■ **ABOUT THIS TASK**
After locating the line with "With r²SCAN, we obtain for MgCd2O3" in the data that follows, return it and every later line exactly, up to and including the line with "Calculations on ZrGe".
** Opening INFORMATION PROVIDED block **
Computed values

Calculations on trigonal TlNaS (P3m1) with GGA-PBEsol yield a B_0 of 18 GPa.

With GGA-PBEsol, we obtain for tetragonal perovskite RuSrO3 (I4/mcm) (under uniaxial strain of -2% in the [001] direction) a theoretical energy gap of 0.00 eV. In the lab, unstrained RuSrO3 (phase not stated) shows a band gap of 0 eV (metallic, no gap).

With DFT-LDA, we obtain for cubic PbSrBa (F-43m) a B_0 of 25 GPa.

With OFR2, we obtain for BaSrPdAg (Amm2) an E_form of -0.39 eV atom⁻¹.

With r²SCAN, we obtain for gahnite (Al2ZnO4) (under uniaxial strain of -0.75% in the [111] direction) a lattice parameter along the a axis of 8.068 Å, a ρ of 4.638 g/cm3, an avg. NN distance r_NN of 1.913 Å, a distance from zinc to the closest atom in its first coordination shell of 1.939 Å, a longest Zn bond length in the first coordination shell of 1.945 Å and a mean lateral strain ε_lat of 0.165 %. When unstrained Al2ZnO4 (Fd-3m) is measured, a = 8.085 Å (diffraction). When unstrained Al2ZnO4 (gahnite, Fd-3m) is measured, the density is 4.62 g/cm³ (298 K).

With r²SCAN, we obtain for MgCd2O3 (P-3m1) (+1.5% biaxial strain in the (0001) plane) a volume of 12.1 Å^3/atom.

Calculations on trigonal NbSi4C5 (P3m1) with PET-OMat-S (machine-learned potential) yield an elastic stiffness constant C44 of 59.87 GPa, a Poisson's ratio (Voigt–Reuss–Hill average) of 0.271, a polycrystalline P-wave velocity of 9.322 km/s, an isotropic aggregate V_S of 5.225 km/s and a Debye temperature from elastic wave velocities of 772.3 K.

With HSE, we obtain for tetragonal In2Zn2NiPdZr2 (P-4m2) a theoretical energy gap of 0.00 eV.

With GGA-PBEsol, we obtain for In2ScAsS3 (Cm) a G_VRH of 9.87 GPa, a VRH Young's modulus of 25.75 GPa, a maximum phonon frequency at Γ (simulation cell) of 400.8 cm-1, a Poisson's ratio (Voigt–Reuss–Hill average) of 0.304, a polycrystalline P-wave velocity of 3.047 km/s and an isotropic aggregate V_S of 1.617 km/s.

Calculations on monoclinic Cu3Ni2 (C2/m) with r²SCAN yield a ρ(300 K) of 3.6 micro-ohm cm.

With rVV10, we obtain for rhombohedral GaBiO3 (R-3) (remark: doubtful: it relaxed to a cell whose proportions differ from the given one's by over 8%) an E_form of -1.59 eV atom⁻¹.

With GGA-PBEsol, we obtain for tetragonal Al2PSb (P-4m2) (biaxial ε_∥ = -2%, (110) plane) an E_strain of 6.461 meV atom⁻¹ and a direction-averaged in-plane stress σ_ip (positive for tension) of -2.133 GPa.

With BEEF-vdW, we obtain for Fe2PdPt (I-4m2) a volume of 14.2 Å^3/atom.

Calculations on ZrGe (Pnma) with r²SCAN yield an average DOS within approximately ±0.4 eV of the Fermi level of 0.298 states/eV per atom and a maximum phonon frequency at Γ (simulation cell) of 255.1 cm-1.

With r²SCAN, we obtain for rhombohedral ThSrBr6 (R-3) (biaxial ε_∥ = +1%, (0001) plane) a lattice parameter along the a axis of 7.280 Å, a lattice parameter c of 20.11 Å, a ρ of 4.313 g/cm3, an avg. NN distance r_NN of 2.877 Å, a distance from thorium to the closest atom in its first coordination shell of 2.850 Å and a longest Th bond length in the first coordination shell of 2.850 Å.

With r2SCAN-L, we obtain for tetragonal Ag8Pt (I4/mmm) a volume of 17.4 Å^3/atom.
** Closing INFORMATION PROVIDED block **
■ **ANSWER FOR THE TASK**
With r²SCAN, we obtain for MgCd2O3 (P-3m1) (+1.5% biaxial strain in the (0001) plane) a volume of 12.1 Å^3/atom.

Calculations on trigonal NbSi4C5 (P3m1) with PET-OMat-S (machine-learned potential) yield an elastic stiffness constant C44 of 59.87 GPa, a Poisson's ratio (Voigt–Reuss–Hill average) of 0.271, a polycrystalline P-wave velocity of 9.322 km/s, an isotropic aggregate V_S of 5.225 km/s and a Debye temperature from elastic wave velocities of 772.3 K.

With HSE, we obtain for tetragonal In2Zn2NiPdZr2 (P-4m2) a theoretical energy gap of 0.00 eV.

With GGA-PBEsol, we obtain for In2ScAsS3 (Cm) a G_VRH of 9.87 GPa, a VRH Young's modulus of 25.75 GPa, a maximum phonon frequency at Γ (simulation cell) of 400.8 cm-1, a Poisson's ratio (Voigt–Reuss–Hill average) of 0.304, a polycrystalline P-wave velocity of 3.047 km/s and an isotropic aggregate V_S of 1.617 km/s.

Calculations on monoclinic Cu3Ni2 (C2/m) with r²SCAN yield a ρ(300 K) of 3.6 micro-ohm cm.

With rVV10, we obtain for rhombohedral GaBiO3 (R-3) (remark: doubtful: it relaxed to a cell whose proportions differ from the given one's by over 8%) an E_form of -1.59 eV atom⁻¹.

With GGA-PBEsol, we obtain for tetragonal Al2PSb (P-4m2) (biaxial ε_∥ = -2%, (110) plane) an E_strain of 6.461 meV atom⁻¹ and a direction-averaged in-plane stress σ_ip (positive for tension) of -2.133 GPa.

With BEEF-vdW, we obtain for Fe2PdPt (I-4m2) a volume of 14.2 Å^3/atom.

Calculations on ZrGe (Pnma) with r²SCAN yield an average DOS within approximately ±0.4 eV of the Fermi level of 0.298 states/eV per atom and a maximum phonon frequency at Γ (simulation cell) of 255.1 cm-1.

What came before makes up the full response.